(Beginning of Passage)

The facts of the case as submitted by the applicant may be
summarised as follows.
In 1986 the applicant and his wife became secure joint tenants
of a flat belonging to the Crawley Council. In August 1991 the
applicant and his wife started divorce proceedings. The applicant's
wife with their child left the flat. She applied to the Crawley
Council for assistance or accommodation as a homeless person. Since
her interest in the flat disqualified her from being homeless, the
Council advised her that she could terminate the tenancy by serving on
them a notice of her intention to quit. On 6 April 1992 she did so,
on a form provided by the Council, without informing the applicant.
Following the serving of the notice to quit, the Council applied
to the Horsham County Court and sought the possession of the flat as
under the relevant law the notice had effectively terminated the joint
tenancy. The applicant refused to leave. He resisted the application
asserting inter alia that because the Crawley Council had been aware
that his wife had left and because they had accepted payments in
respect of rent from the applicant only, he had become the sole tenant.
He also submitted that the Council had acted in bad faith as they had
assisted and even encouraged his wife to terminate the joint tenancy.
On 8 February 1993 Judge Hammerton, sitting at the Brighton
County Court, granted Crawley Council's application for possession.
He found, inter alia, that
"there is ... nothing in itself that is either improper,
unlawful or unfair, in a Local Authority assisting a tenant (one
of joint tenants) in terminating a tenancy so that that person
who might be entitled to other accommodation is able to obtain
it".
The Judge further noted that replacement housing accommodation
had been obtained for the applicant and that the Council had acted
responsibly and properly.
On 8 February 1995 the Court of Appeal dismissed the applicant's
ensuing appeal and refused his application for leave to appeal to the
House of Lords. The Court dismissed the applicant's argument that
Crawley Council, having allegedly instigated and assisted his wife to
serve a notice to quit, was not entitled to rely on their own wrong and
seek possession of the flat. In this respect the judgment referred to
a quotation from a judgment in a similar case, where it had been said:
"Some argument was advanced to us on the consequences for
couples living together in local authority housing ... We were
told that when one partner, frequently the wife and often with
young children, chooses or is compelled to leave a house or flat
provided by the local authority, it is the practice of at least
some local authorities to require the partner who has left the
accommodation to give notice terminating the jointly held
tenancy as a prelude to rehousing her. Thus, it was said, the
man sometimes finds himself, without any fault on his
part,losing his home as well as his wife and his children. He
may well not have a priority need for rehousing. Against this
it was argued that, with limited housing facilities available to
local authorities, it is undesirable that the man should
continue indefinitely to occupy accommodation in excess of his
reasonable requirements. Arguments such as these can have no
place in the present case. The point at issue applies to all
periodic tenancies, to joint lessors as well as joint lessees,
and to all types of property: agricultural and business property
as much as residential property. Considerations peculiar to
tenants of local authority housing really cannot carry weight in
the circumstances."
The applicant was subsequently refused legal aid to apply to the
House of Lords for leave to appeal.
On 21 February 1996 the applicant was informed by the bailiff
that he would be evicted from his flat on 14 March 1996. The applicant
has not substantiated any further development.

(End of Passage)

• [Brief]
Use the case summary to answer these.
1. In what year did the applicant and his wife become secure joint tenants of the flat?
2. Which judge granted Crawley Council's application for possession on 8 February 1993?
3. On what date was the applicant to be evicted, according to the bailiff?

(Beginning of Data segment)

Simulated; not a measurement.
{"formula": "CuGaSe2", "space_group": "I-42d", "property": "point defect", "of": {"defect": "Se vacancy"}, "method": {"name": "r²SCAN supercell at one k-point, searched from several starting structures in PBEsol, corrected for its size, and set against HSE06's band edges, with the energies of the states that are stable or nearly so from a larger supercell of 128 atoms", "program": "VASP 6.6.1, with our DFT code for the band edges and the permittivity, and pydefect 0.10.1 for the correction", "known_error": "Seven anion vacancies' levels were 0.6 eV from measured ones on average; formation energies were 0.5 eV off for Schottky and Frenkel pairs, nearly all in halides, and a like calculation of neutral oxygen vacancies was 0.8 eV off; those tests had no larger supercell."}, "notes": ["Charges from +2 to −2 were calculated, in a supercell of 48 atoms whose images lie 10.5 Å apart. There, at one mean-value k-point, away from Γ, VASP relaxed 13 defect structures with PBEsol, and then, with r²SCAN, the best at each charge that the defect held. A relaxation stops, often at its first step in the second functional, once it is predicted to gain under 4 meV more in the first or 8 meV in the second, and that gain is counted. One that runs out of steps may have up to 50 meV left. The size correction (after Kumagai and Oba) uses a static permittivity of 11.7 to 12.5 by axis.", "The remaining notes are on the crystal's structure and ground state.", "r²SCAN puts Cu's and Ag's filled d levels too high, so such a compound's gap is typically 0.6 to 1.1 eV too narrow, and can close."], "caution": "Some of these results are doubtful; see the notes after them.", "values": {"host_band_gap_eV": 1.35, "stable_charges": [2, 0, -1, -2], "transition_levels": [{"charges": "+2/0", "above_valence_band_eV": 0.12, "below_conduction_band_eV": 1.22}, {"charges": "0/-1", "above_valence_band_eV": 1.09, "below_conduction_band_eV": 0.26}, {"charges": "-1/-2", "above_valence_band_eV": 1.34, "below_conduction_band_eV": 0.01}], "formation_energy_with_fermi_level_at_valence_band_top_eV": {"+2": 1.68, "+1": 2.65, "0": 1.93, "-1": 3.02, "-2": 4.36}, "formation_energy_with_fermi_level_in_mid_gap_eV": 1.93, "growth_for_these_energies": {"favours_the_defect": "most", "chemical_potentials_from_elements_at_0_K_eV": {"Se": -0.91}, "in_equilibrium_with": ["elemental Cu", "solid GaSe from the Materials Project"]}, "opposite_growth": {"chemical_potentials_from_elements_at_0_K_eV": {"Se": 0.0}, "in_equilibrium_with": ["elemental Se"], "adds_to_formation_energy_eV": 0.91}, "unpaired_electrons": {"+2": 0, "0": 0, "-1": 1, "-2": 0}, "capture_of_a_carrier": {"charge_before": -1, "captures": "hole", "zero_phonon_line_eV": 1.09, "relaxation_energy_eV": 0.38, "mean_phonon_energy_meV": null, "huang_rhys_factor": null, "classical_barrier_to_nonradiative_capture_eV": null, "emission_peak_if_radiative_eV": 0.71, "emission_width_at_300_K_eV": 0.33}}, "structure": {"cell": {"a": 5.608, "c": 11.099}, "sites": [["Cu", "4a", 0, 0, 0], ["Ga", "4b", 0, 0, 0.5], ["Se", "8d", 0.2464, 0.25, 0.125]], "relaxed_in": "r²SCAN", "starting_structure": "a measured one from the Crystallography Open Database"}, "ground_state": {"method": "r²SCAN", "program": "our DFT code", "energy_above_hull_meV_per_atom": 0, "magnetic_order": "none"}, "notes_on_the_results": {"notes": ["Aligned by the mean electrostatic potential, HSE06's valence-band top lies 0.58 eV below r²SCAN's, and its conduction-band bottom 0.21 eV above r²SCAN's, whose gap is 0.56 eV with the supercell's settings. Unless it is said below, a deep level stays put while those edges move, so its depth changes by that edge's shift.", "With r²SCAN, VASP also relaxed the states that are stable or nearly so in a larger supercell, of 128 atoms whose images lie 15.8 Å apart, and corrected them likewise. That changed their energies by +0.03 eV at +2, +0.03 eV at +1, +0.08 eV at 0, −0.02 eV at −1 and 0.00 eV at −2. The results include those changes, while the structures, the relaxation that follows a capture and any other state's energy are the first cell's. Counting from the valence-band top, the first cell alone gave (+2/0) at 0.10 eV; (0/−1) at 1.19 eV; (−1/−2) at 1.32 eV.", "The level (+2/0) takes more than one electron at once (negative U), and there the charge +1 lies 0.85 eV higher.", "At a charge of +2, its 2 nearest Cu (at first 2.41 Å away) move about 0.6 Å outwards, and its 2 nearest Ga (at first 2.43 Å away) move about 0.7 Å outwards. At a charge of 0, its 2 nearest Cu (at first 2.41 Å away) move about 0.55 Å outwards, and its 2 nearest Ga (at first 2.43 Å away) move about 0.45 Å inwards. At a charge of −1, with one unpaired electron and 58% of the atoms' spin on two Ga, two Cu and two Se, one Cu atom nearby moves 1.1 Å towards the site, and then has 1 Cu at 2.52 Å, 2 Ga at 2.52 to 2.71 Å and 3 Se at 2.73 to 2.92 Å, while one other Cu atom moves 0.8 Å towards the site. At a charge of −2, one Cu atom nearby moves 1.1 Å towards the site, and then has 2 Ga at 2.42 to 2.69 Å, 1 Cu at 2.59 Å and 3 Se at 2.76 to 2.92 Å, while one other Cu atom moves 0.7 Å towards the site.", "At a charge of −1 the defect can capture a hole from the valence-band top, which frees 1.09 eV. The atoms then rearrange, by 19.9 amu^½ Å in mass-weighted distance, and give 0.38 eV to phonons, so the emission peaks at 0.71 eV. Of that relaxation, 0.03 eV is the correction for the cell's size, mostly for the ions' polarisation beyond it. The motion and its forces are only those within the cell. An atom moves by 1.5 Å or more, so that distance is too long if a like site lies nearer. By the forces that set off that motion, the phonons' mean energy is 9 meV, and so the Huang–Rhys factor is 40. That makes the band 0.14 eV wide at half its height in the cold, and 0.33 eV at 300 K. The two states' parabolas cross 0.34 eV up, which is the classical barrier to capture without light. Any error in HSE06's gap passes into these energies. One pair of parabolas doesn't describe so long a move, so the phonons' energy, the Huang–Rhys factor and the barrier can't be trusted. In our tests in GaN, this method's emission peaks were 0.15 to 0.9 eV too low.", "That near the valence-band top, and at so high a charge, (+2/0) may not lie in the gap at all, given the error of the correction for the cell's size. That near the conduction-band bottom, and at so high a charge, (−1/−2) may not lie in the gap at all, given the error of the correction for the cell's size. Not every starting structure settled in the search for a distortion that traps an electron at a charge of +2, so a lower state at a charge of +1 may have been missed.", "These further numbers aren't settled. At a charge of +1 the search for a trapped electron found one that is bound by 0.32 eV, but only 24% of it lies on its leading atom. The distortion that traps the electron costs 0.29 eV, so that its light would peak at 0.75 eV.", "The level (+2/0) lies inside r²SCAN's own valence band, and would leave the gap if it moved with that edge to HSE06's. The level (−1/−2) lies inside r²SCAN's own conduction band, and would leave the gap if it moved with that edge to HSE06's. Only the nearest neighbours are listed, so longer bonds may be left out."]}, "run_times": {"this_property": ["Our DFT code, r²SCAN single point (8 atoms, 75 k-points): 12 s on 4 vCPUs (Intel Xeon).", "Our DFT code, HSE06 single point with band energies (8 atoms, 5×5×5 k-mesh, bands at 1 k-point): 2.5 min on 16 vCPUs (Intel Xeon).", "Our DFT code, r²SCAN single point with band energies (8 atoms, 5×5×5 k-mesh, bands at 4 k-points): 17 s on 4 vCPUs (Intel Xeon).", "Our DFT code, r²SCAN DFPT Γ-point phonons, permittivity and Born charges with their ground state (8 atoms, 245 k-points, 245-point k-mesh for the density and further k-points of its own for the field's response): 2.4 min on 16 vCPUs (Intel Xeon).", "pydefect, finite-size charge corrections, 27 runs: 2 to 3 s each on 4 vCPUs, summing to 58 s.", "Its runs, timed or not, include those on the perfect crystal, and any on an element, but not those behind its hull of competing phases."]}}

(End of Data segment)

• [Answer to the exercise]
1. 1986
2. Judge Hammerton
3. 14 March 1996